Among the records that follow, find each line holding the word "PBEsol" and copy it.

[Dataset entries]
*** Begin section ***

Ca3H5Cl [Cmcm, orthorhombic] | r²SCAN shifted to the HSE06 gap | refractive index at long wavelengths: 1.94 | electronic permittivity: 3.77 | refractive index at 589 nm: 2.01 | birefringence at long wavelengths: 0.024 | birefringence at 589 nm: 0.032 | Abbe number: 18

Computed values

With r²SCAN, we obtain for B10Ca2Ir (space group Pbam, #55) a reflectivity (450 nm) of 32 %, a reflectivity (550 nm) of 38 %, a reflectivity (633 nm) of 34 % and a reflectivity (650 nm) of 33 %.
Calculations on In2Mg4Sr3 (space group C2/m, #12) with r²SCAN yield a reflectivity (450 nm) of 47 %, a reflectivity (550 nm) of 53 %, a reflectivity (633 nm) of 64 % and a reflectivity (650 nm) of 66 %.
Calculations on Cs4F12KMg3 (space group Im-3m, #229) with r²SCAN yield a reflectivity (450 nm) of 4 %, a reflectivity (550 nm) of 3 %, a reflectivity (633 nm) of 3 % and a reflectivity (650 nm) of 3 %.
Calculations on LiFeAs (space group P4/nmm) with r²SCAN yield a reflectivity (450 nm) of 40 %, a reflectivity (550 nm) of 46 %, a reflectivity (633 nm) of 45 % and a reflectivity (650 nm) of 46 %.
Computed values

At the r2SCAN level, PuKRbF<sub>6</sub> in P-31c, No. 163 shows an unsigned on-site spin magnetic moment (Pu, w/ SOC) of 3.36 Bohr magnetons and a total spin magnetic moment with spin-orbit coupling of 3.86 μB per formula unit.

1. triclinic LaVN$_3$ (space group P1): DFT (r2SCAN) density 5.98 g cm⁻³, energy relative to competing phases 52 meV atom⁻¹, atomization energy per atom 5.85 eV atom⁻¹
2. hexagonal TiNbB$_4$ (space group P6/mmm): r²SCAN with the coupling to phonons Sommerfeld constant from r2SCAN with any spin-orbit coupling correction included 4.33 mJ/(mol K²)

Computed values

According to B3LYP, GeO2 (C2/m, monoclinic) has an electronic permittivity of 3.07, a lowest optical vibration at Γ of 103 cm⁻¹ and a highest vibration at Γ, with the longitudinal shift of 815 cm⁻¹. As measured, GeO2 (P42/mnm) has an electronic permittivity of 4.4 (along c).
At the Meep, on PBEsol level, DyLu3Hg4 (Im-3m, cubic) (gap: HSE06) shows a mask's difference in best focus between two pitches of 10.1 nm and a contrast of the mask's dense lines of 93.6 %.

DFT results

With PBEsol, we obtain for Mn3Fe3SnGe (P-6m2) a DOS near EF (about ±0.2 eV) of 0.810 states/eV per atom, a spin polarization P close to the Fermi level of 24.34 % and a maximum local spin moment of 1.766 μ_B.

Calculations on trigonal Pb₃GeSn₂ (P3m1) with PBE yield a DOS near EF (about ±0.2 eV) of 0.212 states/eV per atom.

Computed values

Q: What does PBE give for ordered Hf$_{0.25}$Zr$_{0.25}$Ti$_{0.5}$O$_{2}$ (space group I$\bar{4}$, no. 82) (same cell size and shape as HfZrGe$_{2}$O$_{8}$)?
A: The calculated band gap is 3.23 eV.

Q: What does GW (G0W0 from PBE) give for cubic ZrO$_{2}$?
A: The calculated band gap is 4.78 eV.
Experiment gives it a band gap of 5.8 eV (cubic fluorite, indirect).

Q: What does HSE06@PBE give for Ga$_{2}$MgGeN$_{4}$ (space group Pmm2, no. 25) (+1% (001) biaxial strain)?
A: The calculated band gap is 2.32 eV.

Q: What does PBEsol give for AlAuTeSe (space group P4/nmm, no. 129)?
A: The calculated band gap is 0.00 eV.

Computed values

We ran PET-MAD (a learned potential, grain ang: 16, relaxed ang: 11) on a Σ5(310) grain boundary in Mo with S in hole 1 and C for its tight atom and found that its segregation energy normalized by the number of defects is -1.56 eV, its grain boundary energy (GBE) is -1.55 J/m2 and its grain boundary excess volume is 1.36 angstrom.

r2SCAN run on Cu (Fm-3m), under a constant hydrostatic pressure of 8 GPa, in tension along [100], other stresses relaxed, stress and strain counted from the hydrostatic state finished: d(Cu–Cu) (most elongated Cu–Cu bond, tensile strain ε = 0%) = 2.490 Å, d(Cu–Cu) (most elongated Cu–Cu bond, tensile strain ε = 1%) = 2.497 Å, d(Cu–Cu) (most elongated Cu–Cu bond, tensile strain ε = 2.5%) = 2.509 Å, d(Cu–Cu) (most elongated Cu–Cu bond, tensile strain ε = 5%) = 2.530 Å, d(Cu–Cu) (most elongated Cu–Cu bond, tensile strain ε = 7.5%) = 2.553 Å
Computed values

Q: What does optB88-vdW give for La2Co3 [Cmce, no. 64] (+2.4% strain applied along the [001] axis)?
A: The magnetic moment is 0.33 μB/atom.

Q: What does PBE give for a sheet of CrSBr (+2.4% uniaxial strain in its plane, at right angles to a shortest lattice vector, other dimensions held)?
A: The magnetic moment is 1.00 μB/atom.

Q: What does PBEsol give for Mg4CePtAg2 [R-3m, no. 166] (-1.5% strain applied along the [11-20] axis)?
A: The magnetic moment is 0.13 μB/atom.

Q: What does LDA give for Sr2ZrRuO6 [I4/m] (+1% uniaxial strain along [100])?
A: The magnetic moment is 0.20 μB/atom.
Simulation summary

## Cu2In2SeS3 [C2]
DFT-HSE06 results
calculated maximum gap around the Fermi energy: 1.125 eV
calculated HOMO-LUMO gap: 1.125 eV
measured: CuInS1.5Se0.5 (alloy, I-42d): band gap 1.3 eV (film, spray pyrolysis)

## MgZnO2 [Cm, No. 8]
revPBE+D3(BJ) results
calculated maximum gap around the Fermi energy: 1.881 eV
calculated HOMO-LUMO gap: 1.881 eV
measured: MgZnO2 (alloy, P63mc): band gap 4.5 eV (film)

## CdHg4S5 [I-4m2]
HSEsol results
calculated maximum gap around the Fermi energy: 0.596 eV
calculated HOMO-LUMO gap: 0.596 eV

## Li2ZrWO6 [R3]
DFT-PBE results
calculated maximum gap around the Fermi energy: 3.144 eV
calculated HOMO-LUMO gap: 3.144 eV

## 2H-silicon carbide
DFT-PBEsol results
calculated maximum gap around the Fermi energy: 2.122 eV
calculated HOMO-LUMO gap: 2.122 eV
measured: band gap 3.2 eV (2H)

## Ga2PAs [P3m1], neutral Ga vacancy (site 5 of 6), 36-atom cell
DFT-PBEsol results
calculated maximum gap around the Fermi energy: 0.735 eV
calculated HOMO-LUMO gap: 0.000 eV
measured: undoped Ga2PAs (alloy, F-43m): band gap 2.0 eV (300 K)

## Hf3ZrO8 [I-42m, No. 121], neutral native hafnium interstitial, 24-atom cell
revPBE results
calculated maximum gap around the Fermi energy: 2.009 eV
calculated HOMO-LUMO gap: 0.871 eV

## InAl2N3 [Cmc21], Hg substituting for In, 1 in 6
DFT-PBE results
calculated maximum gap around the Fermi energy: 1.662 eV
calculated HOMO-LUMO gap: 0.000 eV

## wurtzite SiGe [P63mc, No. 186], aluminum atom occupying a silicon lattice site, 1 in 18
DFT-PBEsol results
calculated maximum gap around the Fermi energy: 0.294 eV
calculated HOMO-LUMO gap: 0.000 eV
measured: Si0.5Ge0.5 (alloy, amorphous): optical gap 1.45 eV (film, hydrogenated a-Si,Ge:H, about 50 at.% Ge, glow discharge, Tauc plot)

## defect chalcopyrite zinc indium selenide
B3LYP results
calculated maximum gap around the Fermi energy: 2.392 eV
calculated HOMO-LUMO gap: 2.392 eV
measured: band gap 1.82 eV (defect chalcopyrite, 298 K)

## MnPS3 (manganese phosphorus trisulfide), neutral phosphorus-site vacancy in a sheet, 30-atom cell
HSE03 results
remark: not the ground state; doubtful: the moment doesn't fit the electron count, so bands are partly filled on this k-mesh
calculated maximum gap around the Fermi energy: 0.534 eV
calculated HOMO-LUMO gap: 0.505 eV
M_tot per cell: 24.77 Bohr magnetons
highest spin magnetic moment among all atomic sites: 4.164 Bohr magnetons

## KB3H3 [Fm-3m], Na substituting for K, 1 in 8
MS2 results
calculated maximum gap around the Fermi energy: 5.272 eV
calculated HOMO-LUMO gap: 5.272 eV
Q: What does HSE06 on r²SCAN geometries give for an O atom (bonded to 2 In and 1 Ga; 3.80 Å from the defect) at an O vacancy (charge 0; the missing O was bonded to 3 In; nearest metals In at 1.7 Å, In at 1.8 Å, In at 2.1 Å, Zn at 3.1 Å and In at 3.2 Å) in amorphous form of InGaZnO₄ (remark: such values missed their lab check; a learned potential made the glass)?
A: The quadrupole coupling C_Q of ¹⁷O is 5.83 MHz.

*** End section ***
*** Begin section ***

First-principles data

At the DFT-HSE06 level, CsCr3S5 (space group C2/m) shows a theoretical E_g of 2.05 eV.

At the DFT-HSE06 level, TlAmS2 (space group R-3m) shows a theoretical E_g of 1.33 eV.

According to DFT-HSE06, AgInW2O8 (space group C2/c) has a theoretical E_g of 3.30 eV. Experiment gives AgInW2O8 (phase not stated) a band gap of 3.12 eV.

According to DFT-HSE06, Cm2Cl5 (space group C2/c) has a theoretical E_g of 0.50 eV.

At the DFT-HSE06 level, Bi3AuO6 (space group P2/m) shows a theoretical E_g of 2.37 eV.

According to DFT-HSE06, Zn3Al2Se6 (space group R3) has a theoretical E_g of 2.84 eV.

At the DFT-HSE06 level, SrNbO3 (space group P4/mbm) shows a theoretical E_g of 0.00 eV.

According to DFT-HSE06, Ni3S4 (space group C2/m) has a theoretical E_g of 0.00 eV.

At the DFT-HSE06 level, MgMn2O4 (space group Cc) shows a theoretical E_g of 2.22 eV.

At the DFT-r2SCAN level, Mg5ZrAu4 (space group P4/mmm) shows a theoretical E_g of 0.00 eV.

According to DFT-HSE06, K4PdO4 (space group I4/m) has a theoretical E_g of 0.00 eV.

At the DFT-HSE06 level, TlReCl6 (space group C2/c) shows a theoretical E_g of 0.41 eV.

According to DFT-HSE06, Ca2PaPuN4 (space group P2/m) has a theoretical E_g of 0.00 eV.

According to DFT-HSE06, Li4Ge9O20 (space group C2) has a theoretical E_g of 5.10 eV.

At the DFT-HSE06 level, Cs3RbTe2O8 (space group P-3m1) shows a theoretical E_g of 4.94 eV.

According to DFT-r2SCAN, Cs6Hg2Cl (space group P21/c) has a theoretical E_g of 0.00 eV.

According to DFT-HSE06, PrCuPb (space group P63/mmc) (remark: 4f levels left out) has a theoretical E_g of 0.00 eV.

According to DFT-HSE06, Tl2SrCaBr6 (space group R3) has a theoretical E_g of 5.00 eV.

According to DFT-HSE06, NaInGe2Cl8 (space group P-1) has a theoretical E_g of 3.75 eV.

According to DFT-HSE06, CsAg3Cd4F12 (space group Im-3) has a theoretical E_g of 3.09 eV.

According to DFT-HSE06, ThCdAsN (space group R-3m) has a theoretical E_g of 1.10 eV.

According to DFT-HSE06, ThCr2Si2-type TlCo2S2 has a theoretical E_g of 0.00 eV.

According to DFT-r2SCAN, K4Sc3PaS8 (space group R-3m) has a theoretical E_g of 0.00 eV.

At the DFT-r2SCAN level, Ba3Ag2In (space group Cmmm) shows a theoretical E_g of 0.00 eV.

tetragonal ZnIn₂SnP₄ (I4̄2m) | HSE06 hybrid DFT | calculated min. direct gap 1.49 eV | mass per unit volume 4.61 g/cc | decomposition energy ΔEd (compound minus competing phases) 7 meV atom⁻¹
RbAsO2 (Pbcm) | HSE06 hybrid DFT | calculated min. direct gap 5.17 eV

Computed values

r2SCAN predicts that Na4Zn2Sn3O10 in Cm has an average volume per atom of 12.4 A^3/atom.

*** End section ***

◆ **Answer to the problem**:
At the Meep, on PBEsol level, DyLu3Hg4 (Im-3m, cubic) (gap: HSE06) shows a mask's difference in best focus between two pitches of 10.1 nm and a contrast of the mask's dense lines of 93.6 %.
With PBEsol, we obtain for Mn3Fe3SnGe (P-6m2) a DOS near EF (about ±0.2 eV) of 0.810 states/eV per atom, a spin polarization P close to the Fermi level of 24.34 % and a maximum local spin moment of 1.766 μ_B.
Q: What does PBEsol give for AlAuTeSe (space group P4/nmm, no. 129)?
Q: What does PBEsol give for Mg4CePtAg2 [R-3m, no. 166] (-1.5% strain applied along the [11-20] axis)?
DFT-PBEsol results
DFT-PBEsol results
DFT-PBEsol results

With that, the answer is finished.